When I wrote about privilege a few months ago, I mentioned that I’m demisexual. While the LGBTQIA community is generally becoming more visible, and many non-heterosexual terms are now common knowledge, “demisexual” is still a mostly unknown term. I didn’t even know it until a few years ago, and since having a word that describes my experiences has improved my life, I’d like to explain it to you.
Unlike most of my classmates in junior high, who seemed constantly interested in how attractive they found movie stars, I have never in my life looked at a complete stranger and thought, “Damn. You are hot.” Like many demisexual people, I can count the number of people I’ve ever been sexually attracted to on one hand.
Demisexual is an asexual-spectrum label, which means it’s related to asexuality, or lack of sexual attraction. Demisexual people usually don’t experience sexual attraction, but can become sexually attracted to a specific person after we’ve formed an emotional attachment.
That’s not to say that I can’t “see” that a stranger is physically attractive. I mean that when I look at someone with sculpted features, rather than desiring to be intimate with them, I’m more likely to think, “Huh, that person has physical features that our society deems ‘attractive,’” and then move on with my day. I watch rom-coms and fail to engage with the characters’ plight. Usually I end up shouting at the movie screen, “That person’s a jerk! Sure, they’re pretty, but you two have nothing in common! Why do you want to have sex with them?!”
I’m like Mr. Spock from Star Trek, able to make observations but nearly always disengaged from the desires that most people would insist that all humans have. And that insistence that all people experience sexual attraction all the time is why the demisexuality label is so important to me.
In seventh grade, I had to make up a crush so that the other girls would stop asking me who my crush was. I didn’t have a crush on anyone. I never had. But everyone else had, and no one would believe that I didn’t. I started questioning myself. Did I really not have a crush on anyone? If everyone gets attracted to people, and I didn’t, was there something wrong with me?
Eventually I learned the word “asexual” and thought, “Hey, maybe not having crushes is natural after all.” But then things got complicated: I did become sexually attracted to someone. Was I not really asexual? Was this my sexual awakening? But no, it was just that person, and as my emotional attachment to them faded, so did my attraction to them. I thought that something must really be wrong with me, if I was neither asexual nor not-asexual.
Not everyone sees labels as important or useful, but for me they beat the alternative. People who fit into categories that go unacknowledged are stuck with the awful notion that there’s something fundamentally wrong with them, that they’re broken and need to be fixed. But when something has a name, it has a kind of validity that silence and confusion could never give it.
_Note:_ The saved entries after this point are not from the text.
Relaxed structures: Mg2Pd

Films of Mg2Pd with (101) faces were cut to different thicknesses. Each has the bulk's composition, and bare surfaces. The in-plane lattice was held at the bulk's, and all atoms relaxed.

The (101) surface of Mg2Pd (I4/mcm), 4.2 Å film, relaxed in r2SCAN:
6
Lattice="5.2867 -0.0068 0 -1.5043 5.0681 0 0 0 15.6992" pbc="T T F"
Mg 3.369 3.008 6.517
Mg 1 0.785 6.909
Pd 0.646 3.462 6.96
Pd 2.342 2.192 8.739
Mg 1.988 4.87 8.79
Mg -0.381 2.647 9.182

The (101) surface of Mg2Pd (I4/mcm), 4.2 Å film, relaxed in PBEsol:
6
Lattice="5.2762 0 0 -1.4948 5.06 0 0 0 15.6992" pbc="T T F"
Mg 3.368 3.028 6.509
Mg 1.014 0.784 6.895
Pd 0.657 3.452 6.968
Pd 2.332 2.199 8.731
Mg 1.975 4.868 8.805
Mg -0.378 2.623 9.19

The (101) surface of Mg2Pd (I4/mcm), 6.3 Å film, relaxed in r2SCAN:
9
Lattice="5.2867 -0.0068 0 -1.5043 5.0681 0 0 0 17.7979" pbc="T T F"
Mg 3.357 2.875 6.555
Pd 0.643 3.409 6.905
Mg 0.956 0.744 6.979
Mg 2.032 4.954 8.586
Pd 2.224 2.24 8.899
Mg -0.406 2.833 9.212
Mg 1.147 0.601 10.819
Pd 3.792 1.056 10.892
Mg 2.511 3.507 11.243

The (101) surface of Mg2Pd (I4/mcm), 6.3 Å film, relaxed in PBEsol:
9
Lattice="5.2762 0 0 -1.4948 5.06 0 0 0 17.7979" pbc="T T F"
Mg 3.361 2.876 6.549
Pd 0.66 3.391 6.917
Mg 0.97 0.733 6.971
Mg 2.036 4.948 8.58
Pd 2.222 2.241 8.899
Mg -0.405 2.829 9.218
Mg 1.131 0.613 10.827
Pd 3.768 1.068 10.88
Mg 2.509 3.513 11.249

The (101) surface of Mg2Pd (I4/mcm), 8.4 Å film, relaxed in r2SCAN:
12
Lattice="5.2867 -0.0068 0 -1.5043 5.0681 0 0 0 19.8966" pbc="T T F"
Mg 3.384 2.923 6.54
Pd 0.667 3.437 6.916
Mg 0.984 0.763 6.975
Mg 2.05 4.984 8.624
Pd 2.25 2.256 8.872
Mg -0.405 2.846 9.225
Mg 1.105 0.575 10.672
Pd 3.737 1.158 11.025
Mg 2.433 3.498 11.273
Mg -0.284 2.658 12.922
Pd -1.471 5.051 12.98
Mg 2.603 0.491 13.356

The (101) surface of Mg2Pd (I4/mcm), 8.4 Å film, relaxed in PBEsol:
12
Lattice="5.2762 0 0 -1.4948 5.06 0 0 0 19.8966" pbc="T T F"
Mg 3.393 2.947 6.539
Pd 0.688 3.431 6.937
Mg 1.014 0.767 6.955
Mg 2.062 4.986 8.626
Pd 2.253 2.263 8.876
Mg -0.4 2.836 9.236
Mg 1.103 0.581 10.661
Pd 3.726 1.155 11.021
Mg 2.422 3.491 11.27
Mg -0.311 2.651 12.942
Pd -1.48 5.046 12.959
Mg 2.587 0.47 13.357

The (101) surface of Mg2Pd (I4/mcm), 10.5 Å film, relaxed in r2SCAN:
15
Lattice="5.2867 -0.0068 0 -1.5043 5.0681 0 0 0 21.9953" pbc="T T F"
Mg 3.366 2.905 6.535
Pd 0.646 3.42 6.903
Mg 0.963 0.749 6.959
Mg 2.031 4.966 8.606
Pd 2.233 2.237 8.869
Mg -0.416 2.833 9.219
Mg 1.086 0.567 10.716
Pd 3.732 1.132 10.998
Mg 2.435 3.502 11.28
Mg -0.252 2.711 12.776
Pd 5.217 0.007 13.127
Mg 2.604 0.593 13.389
Mg 2.645 3.436 15.036
Pd 0.009 3.896 15.092
Mg 0.249 1.29 15.46

The (101) surface of Mg2Pd (I4/mcm), 10.5 Å film, relaxed in PBEsol:
15
Lattice="5.2762 0 0 -1.4948 5.06 0 0 0 21.9953" pbc="T T F"
Mg 3.378 2.91 6.538
Mg 0.99 0.738 6.948
Pd 0.671 3.4 6.926
Mg 2.043 4.956 8.613
Pd 2.238 2.233 8.879
Mg -0.408 2.814 9.23
Mg 1.084 0.562 10.712
Pd 3.721 1.129 10.998
Mg 2.43 3.499 11.283
Mg -0.264 2.706 12.765
Pd 5.2 0.019 13.117
Mg 2.591 0.603 13.383
Mg 2.625 3.459 15.047
Pd -0.008 3.907 15.069
Mg 0.25 1.304 15.458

When I first saw the word “demisexuality” in a Tumblr post, I Googled it out of pure curiosity, and after I read the definition, I had to remind myself to breathe. “Oh my god,” I thought, “this is me. There’s a word for what I am. Other people experience the world the way I do. I’m different, but there’s nothing wrong with me.”
I know I wouldn’t have had the awful idea that there was something wrong with how I experienced sexual attraction if earlier in my life I’d seen or read an experience I could relate to. Though rom-com characters are found relatable by people who experience sexual attraction regardless of emotional attachment, they don’t fit my experience. My experience is that I spend several months learning about a person’s virtues and what we have in common and gradually fall in love with them and only then do I find them sexually attractive. Then, when I fall out of love with them, I suddenly no longer find them sexually attractive. I’ve never seen this scenario depicted in a movie. And when I fail to react with as much excitement as the people around me to a hot celebrity, or when I “fall out of attraction” with someone, I still have to remind myself that I know it’s normal, because for the first eighteen years of my life, I had no reason to think that it was normal.
If demisexuality becomes common knowledge, then there will be one more group of kids in the next generation who won’t grow up thinking they’re broken. I hope this article will help.